Two cops worry about what will come at the ‘End of Watch’

Published: September 21, 2012 

Film Review End of Watch

Michael Pena, left, and Jake Gyllenhaal play friends and partners in “End of Watch,” a cop-buddy film that will make you care.

Scott Garfield — AP

The writer of “Training Day” and “Harsh Times” brings us more cop movie grit with “End of Watch,” a vivid series of impressionistic sketches of a year in the lives of two Los Angeles police officers.

They’re just patrolmen, in a family of officers — sometimes heroic, often cocky, occasionally miscalculating. In telling their stories episodically, with a rhythm that builds suspense slowly, Ayer gets at the level of trust they have to have for one another and the meaning of that old cop movie cliche — “He took a bullet for me.”
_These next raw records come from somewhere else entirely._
Computed values

simple cubic elemental antimony; DFT (PBEsol); mean atomic volume 29 Å^3/atom [experiment: volume 31.55 Å³/atom (diffraction)]
Pb2TiSnO6 (space group P4mm); DFT (LDA) (remark: doubtful: it relaxed to a cell whose proportions differ from the given one's by over 8%); mean atomic volume 13 Å^3/atom
rock-salt zirconium(III) nitride (space group Fm-3m); PET-OMat-S (machine-learned potential); mean atomic volume 12 Å^3/atom [experiment: volume 11.99 Å³/atom (diffraction)]
PbZrN2 (space group P3m1), at 6 GPa; PET-OMAD-S+D3(BJ) (machine-learned potential); mean atomic volume 17 Å^3/atom
Au (gold); PET-MAD-S 1.6 (machine-learned potential); mean atomic volume 18 Å^3/atom [experiment: volume 16.96 Å³/atom (diffraction)]
ScB4N5 (space group R3m); GFN1-xTB (tight binding); mean atomic volume 7 Å^3/atom
Sc2TaBiO8 (space group I-4); r²SCAN+rVV10; mean atomic volume 11 Å^3/atom
InGaN2 (space group P3m1), -2% biaxial strain in the (0001) plane; GFN1-xTB (tight binding); mean atomic volume 15 Å^3/atom
CoNiCu (space group I4mm); DFT (PBEsol); mean atomic volume 11 Å^3/atom
ScNbO4 (space group P-4m2), at 10 GPa; BLYP; mean atomic volume 11 Å^3/atom
Al4PN3 (space group Cm); DFT (PBEsol); mean atomic volume 13 Å^3/atom
Ni5Pd3 (space group I4/mmm); PET-OMat-S (machine-learned potential); mean atomic volume 13 Å^3/atom
Al4P3As (space group Pm), -0.75% biaxial strain in the (100) plane; PET-OMAD-S+D3(BJ) (machine-learned potential); mean atomic volume 20 Å^3/atom
Cr3C2 (space group Pnma); DFT (PBE); mean atomic volume 9 Å^3/atom [experiment: volume 8.98 Å³/atom (diffraction)]
Mg2LaCu9 (space group P63/mmc); DFT (LDA); mean atomic volume 14 Å^3/atom
K2Cr8O17 (space group C2/m); PBE+U; mean atomic volume 13 Å^3/atom
MnCr2O4 (space group I41/amd); PBE+U; mean atomic volume 11 Å^3/atom [experiment: MnCr2O4 (Fd-3m): volume 10.72 Å³/atom (diffraction)]
ZrWMo2Se2Te6 (space group Pm), at 4 GPa; r²SCAN+rVV10; mean atomic volume 24 Å^3/atom
AuAg7InSn (space group Pm), -0.8% uniaxial strain along [001]; SevenNet-0 (machine-learned potential); mean atomic volume 19 Å^3/atom
Pb6S3SeTe2 (space group P2/m), +1.5% biaxial strain in the (001) plane; PET-OMat-S (machine-learned potential); mean atomic volume 31 Å^3/atom
cubic rubidium magnesium trifluoride; DFT (r2SCAN); mean atomic volume 13 Å^3/atom
Sr4IrCrO8 (space group Cmmm); PBE+U; mean atomic volume 14 Å^3/atom
Hf3ZrN4 (space group C2/m), -3% uniaxial strain along [010]; PET-OMat-S (machine-learned potential); mean atomic volume 12 Å^3/atom
HfMn4Al8 (space group I4/mmm); MACE-MPA-0 (machine-learned potential); mean atomic volume 14 Å^3/atom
Formula & Symmetry & System & Method & Remark & Result & experiment \\
\hline
monoclinic NbNCl$_2$ & C2/m & - & r²SCAN+rVV10 & - & B$_0$ 27 GPa & - \\
monoclinic NdY$_3$S$_6$ (neodymium yttrium sulfide) & P2$_1$/m & - & r²SCAN+rVV10 & - & average volume per atom 21.9 Å³/atom & - \\
MnV2Se3 & P63/mmc & - & HSE06 & - & theoretical band gap 2.64 eV & - \\
orthorhombic YHfTaO$_6$ (yttrium hafnium tantalum oxide) & Pna2$_1$ & (210)-oriented surface, against: SiC & band alignment (HSE06, as a correction to r²SCAN) & about 0.8 eV less on a face of like energy & conduction-band discontinuity ΔE$_C$ relative to cubic SiC at the HSE06 level 2.97 eV & - \\
Ga23Sn2As11P12 & P3m1 & - & HSE06 & - & formation energy per atom -0.41 eV atom⁻¹ & - \\
Si2O3S & C2/m & scheme: MBD-FI, parts: layers & HSE06+TS (on r²SCAN+rVV10's structures) & - & HSE06 exfoliation energy E$_{exf}$ with TS dispersion correction 8.5 meV/Å^2 & - \\
tetragonal Rh$_2$ZnTe (rhodium zinc telluride) & I4/mmm & - & r²SCAN & - & average volume per atom 19.2 Å³/atom & - \\
rhombohedral Lu$_3$As$_5$O$_{12}$ & R3 & - & r²SCAN & - & average volume per atom 14.2 Å³/atom & - \\
rocksalt SnTe & - & - & r²SCAN & - & average volume per atom 32.3 Å³/atom & volume 31.11 Å³/atom (diffraction) \\
Cu3MoO4 & P-1 & - & r²SCAN+U & - & B$_0$ 96 GPa & - \\
monoclinic Li$_2$B$_6$O$_9$F$_2$ & Cc & - & r²SCAN & - & formation energy per atom -2.68 eV atom⁻¹ & - \\
rhombohedral MgCoMnGeO$_6$ & R3 & - & HSE06 & - & theoretical minimum direct band gap 3.40 eV; crystal density 5.26 g/cc; energy above the convex hull of competing phases 21 meV atom⁻¹ & - \\
orthorhombic Cs$_2$AgVS$_4$ (cesium silver vanadium sulfide) & Fddd & (013)-oriented surface & r²SCAN+rVV10 & perhaps lowered by a distortion & surface energy γ 0.25 J/m^2 & - \\
Ni8Zn3Ga3Sn10 & R3m & - & r²SCAN & - & shear modulus G 42 GPa; Young's modulus 112 GPa & - \\
orthorhombic intermetallic MgPd & Pnma & - & LDA & - & theoretical band gap 0.00 eV & - \\
trigonal ScInAl$_2$O$_6$ (scandium indium aluminum oxide) & P-3m1 & - & a fit to the RPA's screening (on r²SCAN's bands) & - & inverse screening length 1.46 Å⁻¹ & - \\
Y2CICl & P321 & - & r²SCAN+rVV10 & - & sliding energy barrier 0.22 meV/Å^2; interlayer slip barrier (harder-to-shear interface if there are two) 0.24 meV/Å^2 & - \\
trigonal Sc$_{22}$Hf$_{16}$N$_{39}$ (scandium hafnium nitride) & P3m1 & - & r²SCAN+rVV10 & - & average volume per atom 11.4 Å³/atom & - \\
orthorhombic ScGaS$_3$ (scandium gallium sulfide) & Cmc2$_1$ & - & r²SCAN & - & average volume per atom 22.5 Å³/atom & - \\
tetragonal LaCoN (lanthanum cobalt nitride) & P4$_2$/mmc & - & r²SCAN & - & largest local moment 1.41 μ_B; saturation magnetisation μ_0M_s 0.00 T; absolute value of the spin polarization at E$_F$ 0.00 %; ferromagnetic stabilization energy relative to the lowest competing magnetic order -8 meV per magnetic atom & - \\
tetragonal intermetallic MnGaAl$_2$ & I4/mmm & - & r²SCAN, from the Fermi surface & - & ⟨ω$_p$⟩ 4.14 eV & - \\
orthorhombic BaSc$_7$As$_4$S$_4$ & Pmmm & - & r²SCAN & - & average volume per atom 20.8 Å³/atom & - \\
triclinic CrTi$_{23}$O$_{48}$ (chromium titanium oxide) & P1 & - & r²SCAN+U & - & formation energy per atom -3.23 eV atom⁻¹ & - \\
hexagonal Pt$_2$SbTe & P-6m2 & (10-11)-oriented surface & learned potential, on a structure that it relaxed and DFT didn't & - & E$_{ads}$(H) from an ML potential on its own relaxed geometry without DFT relaxation 0.08 eV & - \\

Brian Taylor (Jake Gyllenhaal) and Mike Zavala (Michael Pena) may be young, but they’ve been partners so long they’re like an old married couple — comically bickering, teasing, picking at each other’s sore spots. Brian is the single one, the ambitious one. He wants to make detective. He’s willing to take a shortcut or two to get there.

Mike is more blue collar — happily married, a father, happy to be where he is in the force. But the uniform hasn’t taken the chip off his shoulder. Call him the wrong name when he’s arresting you and it’s “Go time.”

Pena and Gyllenhaal so fully inhabit these well-rounded characters that you worry what will become of them.